§ **Exercise text**
Prove that $\sum_{n=0}^{\infty}\frac{x^n}{n!}$ is not uniformly convergent on $(0, +\infty)\ni x$.

Question

Prove that $\sum_{n=0}^{\infty}\frac{x^n}{n!}$ is not uniformly convergent on $(0, +\infty)\ni x$.

I wanted to do it by applying Cauchy's test and coming to a contradiction (i.e. $\epsilon>$ positive constant):

$$\epsilon>|\frac{x^{n+1}}{(n+1)!}+\frac{x^{n+2}}{(n+2)!}+\cdots+\frac{x^{n+p}}{(n+p)!}|$$

$$\epsilon>|\frac{x^{n+1}}{(n+1)!}\cdot(1+\frac{x}{n+2}+\cdots+\frac{x^{p-1}}{(n+2)\cdots(n+p)})|.$$

The expressions within the ||'s reminded me of $e^x=1+x+\cdots$, but after several tries I still wasn't able to evaluate. I've also tried standard method of 'find the smallest one in the brackets and take it $p$ times', but that didn't lead anywhere.

Another idea where I took $x$ to be an expression involving $n$ worked, but is it even legal? $x$ is supposed to be fixed, and $n$ is arbitrarily large, so I don't know.

Hints or full answers, I will be very grateful.

Answer 1

Note that

$$\sup_{x \in (0,\infty)}\left|\sum_{k=n+1}^\infty \frac{x^k}{k!}\right| \geqslant\sup_{x \in (1,\infty)}\sum_{k=n+1}^{2n} \frac{x^k}{k!}\geqslant \sup_{x \in (1,\infty)}\frac{nx^n}{(2n)!} $$

Can you show that the RHS does not converge to $0$ as $n \to \infty$?

Answer 2

Much easier if we can use that the sum is the exponential: the partial sum is a polynomial and the exponential grows faster than any polinomial, so for any $n$ $$\sup_{x\in(0,\infty)}\left|e^x - \sum_{k=0}^n\frac{x^k}{k!}\right| = \infty$$

§ **Task prompt**
Using the thread on the uniform convergence of a series, answer these questions with the same numbering.
1. Which test did the writer of the question want to apply in order to reach a contradiction?
2. What did the writer of the question take $x$ to be in the idea that worked?
3. According to Answer 2, what kind of function is the partial sum?

§ **Source material**
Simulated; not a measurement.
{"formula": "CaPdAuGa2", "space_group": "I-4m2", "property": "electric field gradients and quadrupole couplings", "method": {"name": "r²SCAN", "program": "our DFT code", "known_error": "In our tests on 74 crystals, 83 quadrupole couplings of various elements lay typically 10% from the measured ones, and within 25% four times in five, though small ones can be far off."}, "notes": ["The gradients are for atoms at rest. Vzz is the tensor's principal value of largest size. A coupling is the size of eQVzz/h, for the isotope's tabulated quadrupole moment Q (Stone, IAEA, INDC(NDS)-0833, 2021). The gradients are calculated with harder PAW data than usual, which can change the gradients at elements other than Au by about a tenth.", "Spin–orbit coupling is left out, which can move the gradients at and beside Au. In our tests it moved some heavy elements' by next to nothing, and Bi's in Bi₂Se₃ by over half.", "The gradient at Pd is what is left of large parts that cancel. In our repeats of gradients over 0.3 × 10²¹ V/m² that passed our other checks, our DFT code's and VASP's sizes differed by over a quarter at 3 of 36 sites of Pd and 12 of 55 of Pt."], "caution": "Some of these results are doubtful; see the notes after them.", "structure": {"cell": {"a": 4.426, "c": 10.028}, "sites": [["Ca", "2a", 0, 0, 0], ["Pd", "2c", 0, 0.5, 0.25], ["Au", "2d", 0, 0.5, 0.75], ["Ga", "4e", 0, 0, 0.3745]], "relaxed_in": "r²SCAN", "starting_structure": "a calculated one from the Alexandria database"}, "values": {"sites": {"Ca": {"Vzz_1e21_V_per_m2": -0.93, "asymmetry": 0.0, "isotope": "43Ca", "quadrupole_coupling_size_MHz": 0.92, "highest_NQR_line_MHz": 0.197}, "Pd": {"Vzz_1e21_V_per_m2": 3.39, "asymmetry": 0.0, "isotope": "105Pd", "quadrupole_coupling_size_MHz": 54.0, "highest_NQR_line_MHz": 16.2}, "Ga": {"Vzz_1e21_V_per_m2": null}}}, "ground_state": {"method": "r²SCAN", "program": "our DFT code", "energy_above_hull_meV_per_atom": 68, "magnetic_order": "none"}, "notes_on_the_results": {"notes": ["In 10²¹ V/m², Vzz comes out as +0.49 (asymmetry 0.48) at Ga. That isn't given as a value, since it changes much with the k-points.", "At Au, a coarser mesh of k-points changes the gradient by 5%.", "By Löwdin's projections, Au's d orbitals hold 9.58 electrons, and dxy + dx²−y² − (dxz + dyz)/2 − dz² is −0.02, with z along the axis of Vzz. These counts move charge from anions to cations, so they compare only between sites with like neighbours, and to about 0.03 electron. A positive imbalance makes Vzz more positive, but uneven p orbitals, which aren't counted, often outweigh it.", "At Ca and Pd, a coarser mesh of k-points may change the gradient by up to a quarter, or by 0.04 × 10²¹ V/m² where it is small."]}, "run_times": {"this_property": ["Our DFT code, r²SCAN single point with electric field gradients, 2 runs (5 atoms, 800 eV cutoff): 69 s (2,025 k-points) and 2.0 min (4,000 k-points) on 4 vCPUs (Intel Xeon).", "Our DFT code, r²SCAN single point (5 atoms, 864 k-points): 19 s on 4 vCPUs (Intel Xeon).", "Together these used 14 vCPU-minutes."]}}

§ **Written answer**
1. The writer wanted to apply Cauchy's test.
2. The writer took $x$ to be an expression involving $n$.
3. The partial sum is a polynomial.